Shall set forth a procedure for formal declaration of delinquency or default of payment by the Department. Loans shall be declared delinquent when any payment is more than ten days late. Borrower shall be notified in writing of declaration of delinquency, and shall have 31 days from the original payment date to bring the loan current. If the loan is not brought current, or arrangements satisfactory to the Department for bringing the loan current have not been made, the Department may declare the loan in default, declare the entire outstanding indebtedness to be forthwith due and payable and assign the loan to the Attorney General for collection; The Finance Committee or the Director or their designee is authorized to approve any modification of terms on a loan that is delinquent or in default as deemed necessary or prudent to most likely effect repayment of the loan to the Fund.

(g)

May allow for forms of payment on loans other than scheduled principal and interest payments, as determined by the Finance Committee, or Director in the case of loans of $250,000 or less.

(2)

Provisions satisfactory to the Department for field engineering and inspection, the Department to be the final judge of completion of the contract.

(3)

That the liability of the state under the contract is contingent upon the availability of moneys in the Oregon Business Development Fund for use in the business development project.

(4)

Such further provisions as the Finance Committee considers necessary to ensure expenditure of the funds for the purposes set forth in the approved application.

(5)

That the borrower is responsible for payment of:

(a)

All of the expenses of the operation and maintenance of the project, including adequate insurance;

(b)

All taxes and special assessments levied with respect to the leased premises and payable during the term of the lease;

(c)

Insurance premiums and providing insurance in amount and coverage acceptable to the Finance Committee.

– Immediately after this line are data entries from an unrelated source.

Estimates, from a fitted model

For each compound: ML-estimated electron effective mass [m₀]; ML-estimated thermal conductivity [W/(m K)]
CsPSn, 0.243, 1.35
Li4CaAs2 [R-3m], 0.472, 3.97
Na3SrSn5As5, 0.226, 1.30
Ni2Ag3F7, 0.55, 1.60
Cd1.4Mg0.05In1.1Sn0.45Te4, 0.156, 0.80
Pb0.91Sn0.09Se, 0.0477, 1.32
InGaSr2O5, 0.348, 2.95
FCl, 3.02, 1.77
AgSe, 0.287, 2.35
Ca0.12Mg1.88Si, 0.408, 4.23
Li2Te4MoO12, 3.33, 1.17
CoCl2.996Te0.004, 8.0, 1.85
Sr1.015Cd0.435In1.1Sn0.45O4 [Fd-3m], 0.301, 2.25
K3InSb2, 0.188, 1.01
CsCrSe2, 0.55, 1.38
CsTaO3 [Pm-3m], 0.63, 6.6
strontium nitride (Sr3N2), 0.258, 2.41
Cs16Nb2N8O, 0.433, 0.62
Cs2Co0.03Ni2.97Se4, 1.47, 1.19
Na2HfPd2Cl4O21, 3.39, 1.96
Zn3.4Mg0.6Se4, 0.152, 4.50
O9S4, 2.93, 2.80
Ca0.29Cd1.16In1.1Sn0.45O4, 0.226, 2.81
LuTlS2, 0.83, 1.39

Q: What does ML-HSE06 with spin–orbit coupling give for the junction between InP0.25As0.75 and InAs grown on InP(001) (remark: this method failed a lab check)?
A: The hole barrier from the first layer into the second is -0.12 eV.

Task: estimate the ML-HSE06 with spin–orbit coupling result for the junction between Zn0.5625Cd0.4375Se0.375Te0.625 and In0.125Al0.875As0.1875Sb0.8125 grown on AlSb(001) (remark: this method failed a lab check).
Answer: hole barrier from the first layer into the second -0.51 eV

Estimates, from a fitted model

# ML-estimated band gap [eV]; ML-estimated mean atomic volume [Å³/atom]; ML-estimated Debye temperature Θ_D [K]; ML-estimated shear modulus [GPa]; ML-estimated thermal conductivity κ [W/(cm K)]
Na₂Al₂Se₁.₈Te₁.₂S: 3.0, 26.1, 211, 12.5, 0.0105
Fe(AsO3)3: 2.9, 12.95, 405, 37.3, 0.052
SbBrO: 3.0, 22.5, 173, 15.1, 0.0148
La₀.₇₅In₀.₂₅Zn₃N₃: 1.6, 13.09, 425, 69, 0.0362
BiAl2ScS6: 1.8, 22.1, 280, 24.3, 0.0102
Na₃MgO₃: 3.9, 13.28, 499, 32.9, 0.0428
Ba₃Tb₂Sb₄: 0.44, 35.9, 188, 22.8, 0.0088
Bi₁.₉₈Sn₀.₀₂Te₂Se: 0.28, 32.2, 164, 18.9, 0.0087
Fe7BP2O17: 2.6, 11.18, 507, 49.3, 0.0424
GaBiMoO₆: 3.0, 12.98, 349, 43.7, 0.0196
calcium dichromate: 2.3, 15.03, 309, 16.0, 0.0293
Al0.89Bi1.11Te3: 0.43, 32.3, 162, 15.7, 0.0072
Ni₀.₉₉Co₀.₀₁S: 0.33, 13.89, 379, 52, 0.134
Rb₆Na₂Ho₂PbCl₁₈: 4.6, 30.2, 179, 9.5, 0.00488
Cs₃Se₁₀CuAg₁₅: 0.8, 24.3, 148, 12.3, 0.00197
VAlO₃: 1.8, 9.27, 700, 107, 0.094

# Surrogate-model predictions for real and hypothetical materials (not simulated directly)

Calculations on a-Ga0.9Ti0.1O1.13N0.28/MoTe2 monolayer with ML-r²SCAN with hybrid band edges (remark: a learned potential made the glass; this method failed a lab check) yield a conduction band offset (CBO, the insulator minus the semiconductor) of -0.15 eV.
Calculations on a-Hf0.6Lu0.4O1.8/GaN with ML-r²SCAN with hybrid band edges (remark: a learned potential made the glass; this method failed a lab check) yield a conduction band offset (CBO, the insulator minus the semiconductor) of 1.77 eV.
Crystal, Space group, Case, Method, Remark, Donor level (+1/0) above Ev [eV]
InSiP3, "Pnma, No. 62", C_P defect, ML-r2SCAN with HSE06 band edges, further charges may be stable, 0.01
HfLiSbS4, "Imma, No. 74", Nb_Hf defect, ML-r2SCAN+rVV10 with HSE06 band edges, further charges may be stable, 0.73
silicon carbide, "F-43m, No. 216", Li_i defect, ML-HSE06, further charges may be stable, 2.16
In2GeSe, "I-42d, No. 122", Ni_In defect, ML-HSE06, further charges may be stable, 0.01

Formula	Space group	Functional	Remark	Result
Ti7Sb8O	P4/mmm, No. 123	ML-HSE06	-	predicted bandgap energy 0.00 eV
trigonal TiTe2(0001) deposited on fcc Ni(111)	-	ML-r2SCAN+rVV10	this method failed a lab check	ideal work of separation (W_sep) 1.53 J m⁻²
crystalline Ta3TiN4 in contact with a-ZrO2, with 4.5 O/nm² at the interface	-	ML-r2SCAN	a learned potential made the glass	unrelaxed interfacial separation energy per unit area 4.87 J m⁻²
amorphous Se45Si32S23	-	ML-r2SCAN+D3	a learned potential made the glass	predicted electronic gap not counting tail states 2.57 eV
Rh(111)/YTaO4(010)	-	ML-r2SCAN+rVV10 with HSE06 band edges	-	n-type SBH 1.51 eV
Cmme Pb2OClF(001) on R3c ZnSnO3(11-20)	-	ML-r2SCAN+rVV10	this method failed a lab check	ideal work of separation (W_sep) 1.11 J m⁻²
Ta4ZnC2As	P-6m2, No. 187	ML-r2SCAN	-	predicted bandgap energy 0.00 eV
WGe2/Si(111), with Li segregation	-	ML-r2SCAN	-	interface energy 0.85 J m⁻²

Such insurance shall include but shall not be limited to: fire and hazard insurance, liability insurance and flood insurance (if applicable); and

(d)

Out-of-pocket costs associated with the loan closing which may include but are not limited to filing and recording fees, title insurance and appraisals, and attorney fees.

(6)

That the borrower will provide to the Department on an annual basis, within 120 days of the end of its fiscal year, the same type of financial statements as required by the participating bank. The Finance Committee or the Department may require additional financial information.

(7)

The Finance Committee, or Director for loans under $250,000, may require an assignment of life insurance on active principals in borrower.

(8)

The Department, at its sole discretion, may require the execution of a Commitment Letter and receipt of a non-refundable Commitment Fee to secure resources necessary to fund the loan. The Commitment Fee will be applied at closing to the loan fee. If the loan does not close, the Commitment Fee will not be refunded.

(9)

In the case of loans of more than $100,000 that are funded by proceeds from the Oregon Lottery, that the borrower shall make a good faith effort to hire and retain low-income individuals who have received job training assistance from publicly funded job training providers and enter into a first-source hiring agreement with a publicly funded job training provider.

(10)

If the loan will result in the construction, expansion, rehabilitation or remodeling of a facility to which the public has access, adequate access for handicapped persons must be provided. This provision applies only to firms that deal directly with the general public in the normal and usual course of their business, and to facilities in which business is customarily transacted by and with members of the general public.

(11)

If a project involves building construction, expansion, rehabilitation or modification, a loan from the fund shall be permanent and not interim financing.